Davin is the author of Canadian Whisky: The Portable Expert
Since Canadian whisky is mostly made from corn, why is it known everywhere as "rye?" History, culture, and national pride blend in the distillery. Two centuries ago, Canadian flour millers began making whisky from their excess wheat. This was when wheat was the predominant grain for Canada's pioneers. Along the way, someone decided to spice up their whisky by adding a small amount of rye grain to it and a distinctly Canadian whisky style was born.

This tangy new whisky packed more flavour than common wheat whisky and almost everyone preferred it. Customers started demanding "rye," wheat whisky with a small amount of rye grain added. Eventually, the word "rye" entered the Canadian lexicon as a synonym for whisky.

In the 20th century some Canadian distillers began using corn to make their whisky. Driving across the Ontario corn-belt today, you would never suspect that these hardy varieties of corn were not even developed until the 1950s. Before that, when corn was used for whisky-making it was imported from the U. S. But why corn? Quite simply, corn produces more alcohol than wheat does. By adding even a small amount of rye-grain whisky, distillers can still maintain distinct Canadian whisky flavour.

In the mid-20th century, whisky makers in the States decided that their "straight rye" had to be made from a mash of at least 51 per cent rye grain.

Some whisky fans took this to mean that Canadian rye, made with smaller amounts of rye grain, is not "real rye." But that makes no sense. Rye grown on the fringes of cultivation is spicier than that grown in more southerly climes.

Moreover, these American regulations arrived nearly 150 years after Canadians had already defined what rye whisky meant to them. In Canada, rye is a flavour and some of the same congeners derived from rye are also found in well-seasoned oak barrels.

There is another twist to the tale. In the U. S., distillers blend the grains before mashing them, in what they call a mash bill. In Canada distillers mash the individual grains separately then bring them together as new spirit or matured whisky. So, 51 per cent rye or not, today the concept of a mash bill is essentially meaningless in Canada.

There's more: when corn is fermented it produces large amounts of alcohol, 14 per cent alcohol is the norm in a corn mash but often it goes higher.

Rye on the other hand produces in the range of eight per cent alcohol, often less than that. So a mash of 51 per cent rye and 49 per cent corn is still producing a lot more corn whisky than it is rye. Thus, Canadian distillers who blend at the liquid stage rather than as dry grain get proportionally more impact from the rye grain they use.

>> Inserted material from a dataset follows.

We ran HSE06+D3(BJ) on In2Sb2Te5Se (Pm, #6) and found that its mixing enthalpy with respect to R3m InSbTe3 and R3m InSbSe3 is -3.156 meV atom⁻¹.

In the U. S. "straight" whisky must be aged in brand new charred oak barrels. These barrels are so loaded with flavours of their own that they can overpower the influence of the grain. Even though rye grain is spicy and rich in flavour, American distillers use a high percentage of rye to ensure that its natural flavours can survive the burst of oak flavours from inside the barrel.

In Canada, though, rye whisky is aged in a mixture of barrels that have already been used one or more times, as well as in new ones. Re-used barrels bring additional flavours to the whisky that are not detectable in whisky that has been aged in new oak. Some of these flavours taste like rye. As the oak flavours are more subtle overall in reused barrels, it takes a relatively smaller amount of rye grain to get a great surge of flavour.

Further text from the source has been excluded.